_Aim of the task_.
According to the page on the video game The Hitchhiker's Guide to the Galaxy, which company published the game?

_Text segment_.
╔══

Follow TV Tropes

Following

Video Game / The Hitchhiker's Guide to the Galaxy (1984)
aka: The Hitchhikers Guide To The Galaxy

Go To

https://static.tvtropes.org/pmwiki/pub/images/hitchhikers_guide_game.jpg

"It is the first game that moves beyond being user-friendly, it is actually user-insulting and because it lies to the user as well, it is user-mendacious."
Douglas Adams

A 1984 text-based adventure game published by Infocom and yet another adaptation of that wholly remarkable franchise The Hitchhiker's Guide to the Galaxy. The game was co-written by Douglas Adams and Steve Meretzky.

It's notorious for being maddeningly difficult and very funny, and stays close to the other versions of The Hitchhiker's Guide to the Galaxy.

You can play a 30th anniversary edition online on the BBC's website here. The Digital Antiquarian has articles on making and playing the game.

╚══

_Information given_.
╔══

When tetragonal Co<sub>2</sub>ZnSi (P4/mmm) is calculated with DFT-r2SCAN, the cell volume per atom is 10.9 A^3/atom.
When rhombohedral ScGeSe<sub>3</sub> (R-3) is calculated with DFT-r2SCAN, the cell volume per atom is 26.0 A^3/atom.
When trigonal LiAgI<sub>2</sub> (P3m1) is calculated with DFT-r2SCAN, the cell volume per atom is 34.3 A^3/atom.
When rhombohedral HgCdTeSe (R3m) is calculated with r²SCAN+rVV10, the cell volume per atom is 31.6 A^3/atom.
We ran DFT-r2SCAN on orthorhombic Y<sub>3</sub>GeSe<sub>2</sub> (Immm) and found that its cell volume per atom is 24.6 A^3/atom.
When orthorhombic tetraindium tritelluride (In<sub>4</sub>Te<sub>3</sub>) (Pnnm) is calculated with r²SCAN+rVV10, the cell volume per atom is 32.1 A^3/atom. In the lab, it shows a volume of 31.62 Å³/atom (diffraction).
We ran DFT-r2SCAN on tetragonal Fe<sub>2</sub>Ni<sub>5</sub>Al (P4/mmm) and found that its cell volume per atom is 11.1 A^3/atom.
When LaV3O9 (C2221) is calculated with HSEsol, the cell volume per atom is 15.9 A^3/atom.
When monoclinic SrMn<sub>4</sub>O<sub>8</sub> (C2/m) is calculated with DFT-r2SCAN, the cell volume per atom is 13.7 A^3/atom.
When orthorhombic Y<sub>3</sub>Co (Pnma) (spin-restricted) is calculated with DFT-r2SCAN, the cell volume per atom is 26.0 A^3/atom.
We ran DFT-r2SCAN on monoclinic Ca<sub>2</sub>Si<sub>5</sub>N<sub>8</sub> (Cc) and found that its cell volume per atom is 12.0 A^3/atom.
When monoclinic K<sub>2</sub>Cd<sub>3</sub>SnAs<sub>4</sub> (Cm) is calculated with r²SCAN+rVV10, the cell volume per atom is 27.5 A^3/atom.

╚══

_Answer_.
Infocom